By using numpy and some maths it is possible to speed-up your code, so it becomes faster than the current numba-version by an order of magnitude. We will also see, using numba on the improved function makes it even faster.
It is quite often, that numba is overused - often it is possible to write numpy-only code which is quite efficient - this is also the case here.
A problem with the numpy code at hand: one should not access single elements but leverage numpy's build-in functions - they are as fast as it gets most of the time. Only if it is impossible to use those numpy-functions, one would use numba or cython.

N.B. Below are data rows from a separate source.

First-principles data

## monoclinic HfPtS2Te2 (Pm), ε_biax = -1% in the (001) plane
rev-vdW-DF2 results
near-Fermi-level density of states (DOS, window half-width ≈ 0.2 eV): 0.215 states/eV per atom
strain energy: 1.479 meV atom⁻¹
average in-plane stress (tensile positive): -0.875 GPa

## InGaSSe, sheet, +2.4% uniaxial strain in its plane, at right angles to a shortest lattice vector
HSE06@PBE results
remark: doubtful
IP: 6.6 eV

## monoclinic Ta2Nb2AsP3 (C2)
PBE results
remark: doubtful: it includes the strain energy of another functional's geometry
formation energy from the elements: -0.9 eV/atom

## monoclinic CrBr2 (C2/m), at 6 GPa
PBEsol0 results
remark: not the ground state
magnetization M: 1.3 μB per atom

1. slab model of the monoclinic Hf₀.₅Zr₀.₅O₂ (1̄11) surface (P21/c, free-standing, 6 cation layers), Hf and Zr in alternate planes, bare, doped with 1 La for Hf and 1 interstitial H per 44 Å² cell, dopants in the second cation layer: r²SCAN+rVV10 (remark: not checked against measurements) effective coordination number averaged over La sites 6.6, average bond length d_avg at the La site 2.363 Å, mean La Bader charge 2.14 e, shortest La–H distance 3.82 Å, average change in bond vectors far from the dopants 0.02 Å
2. substrate-free HfO₂ film 6 cation layers thick, cut parallel to the (101) plane of the tetragonal P42/nmc crystal, indices based on a 3.6 × 3.6 × 5.2 Å unit cell, no adsorbates, 2 La_Hf + 1 V_O per 45 Å² cell, dopants at the slab center: r²SCAN+rVV10 (remark: not checked against measurements; includes the doped film's leaving its phase) effective coordination number averaged over La sites 7.75, average bond length d_avg at the La site 2.447 Å, mean La Bader charge 2.16 e, shortest La–La distance 3.67 Å, min. V_O–La spacing 4.03 Å, average change in bond vectors far from the dopants 0.51 Å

Calculated properties

Mn3Ir(10-10) (P6_3/mmc), 4.4 Å film by revPBE (remark: doubtful) => N(E) within ~0.2 eV of E_F 1.421 states/eV per atom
Crystal	Symmetry	System	Method	Remark	Result	measured
Zn4Ni2ScY5	C2/m	-	DFT (PBEsol)	-	mean atomic volume 20 Å3/atom	-
PdRb2H6	Fm-3m	-0.5% equibiaxial strain in (001)	LDA+SOC	-	theoretical minimum direct band gap 3.125 eV	-
H4Hg2P2BrCl	Pmm2	-	r2SCAN+D3(BJ)	-	mean atomic volume 20 Å3/atom	-
Ta4BC	P4/mbm	-	r2SCAN meta-GGA	-	density of states within about 0.4 eV of the Fermi energy 0.430 states/eV per atom; VRH shear modulus G 172.5 GPa; VRH Young's modulus 426.1 GPa; c11 545.3 GPa; c12 111.1 GPa; c13 162.4 GPa	-
CdIn4P4S	R3m	-	PBEsol+D3	-	harmonic average of the effective mass of holes over crystal directions 0.152 m_0	-
ZnMgSrF6	P312	-	DFT (PBEsol)	-	theoretical bandgap energy 5.3 eV	-
Co2Ru3	I4/mmm	-	r2SCAN meta-GGA	doubtful: it relaxed to a cell whose proportions differ from the given one's by over 8%	density of states within about 0.2 eV of the Fermi energy 0.972 states/eV per atom; DOS spin polarization near EF -21.36 %; largest single-site spin moment (m_max) 2.055 μB; local orbital moment on the most magnetic species 0.075 μB	-
Ca3PbH2	Cmcm	-	WC	-	mean atomic volume 22 Å3/atom	volume = 22.45 Å³/atom (296 K, diffraction)
Al3Sc6Cd2Mg	C2/m	-	MACE-MPA-0 (machine-learned potential)	-	E_f -0.3 eV per atom	-
NiCo3Ru	R3m	-	PET-OMat-S (machine-learned potential)	-	E_f 0.1 eV per atom	-
Ti2Ta2W2C3	C2/m	-	optB86b-vdW	doubtful	density of states within about 0.2 eV of the Fermi energy 0.329 states/eV per atom	-
SbPTe3	C2/m	-	HSE06+D3(BJ)	doubtful	theoretical minimum direct band gap 0.393 eV	-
First-principles data

According to HSE06@PBE, the (001) surface of rutile GeO2 (space group P42/mnm) (7.2 Å film) has an ionization energy of 8.33 eV.
At the PET-OMat-S (machine-learned potential) level, Ge2 Ni1 Pd1 (space group Pmn2_1, orthorhombic) (remark: without LO-TO splitting) shows an ω_max(Γ) of 254 1/cm.
At the DFT-PBE level, Hf1 Mo2 S8 Zr1 (space group Pm, monoclinic) shows a calculated band gap of 0.00 eV.
According to PBE+D3(BJ), a freestanding sheet of Ag1 Bi1 P2 Se6 (space group R-3, rhombohedral) (1-layer slab) (remark: doubtful) has an electron affinity (EA) of 4.17 eV.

However, the biggest issue here is the formulation of the problem. For fixed i
and j
we have the following formula to calculate (I simplified it a little bit):
g[i,j]=sum_ii sum_jj exp(value_ii+value_jj)
=sum_ii sum_jj exp(value_ii)*exp(value_jj)
=sum_ii exp(value_ii) * sum_jj exp(value_jj)
To evaluate the last formula we need O(n+m)
operations, but for the first, naive formula O(n*m)
- quite a difference!
A first version leveraging numpy-functionality could be similar to:
def calc_ead(b,s0,e,dx):
n,m=b.shape
norm = 1.0/(2*np.pi*s0**2)
gb = np.zeros((n,m))
vI=np.arange(n)
vJ=np.arange(m)
for i in range(n):
for j in range(m):
II=(i-vI)*dx
JJ=(j-vJ)*dx
denom=2.0*(s0*(1.0+e*b[i,j]))**2
expII=np.exp(-II*II/denom)
expJJ=np.exp(-JJ*JJ/denom)
gb[i,j]=norm*(expII.sum()*expJJ.sum())
return gb
And now, compared to the original numba-implementation:
>>> a=np.random.random((256,256))
>>> print(calc_gb_gauss_2d_nb(a,0.1,1.0,0.5)[1,1])
15.9160709993
>>> %timeit -n1 -r1 calc_gb_gauss_2d_nb(a,0.1,1.0,0.5)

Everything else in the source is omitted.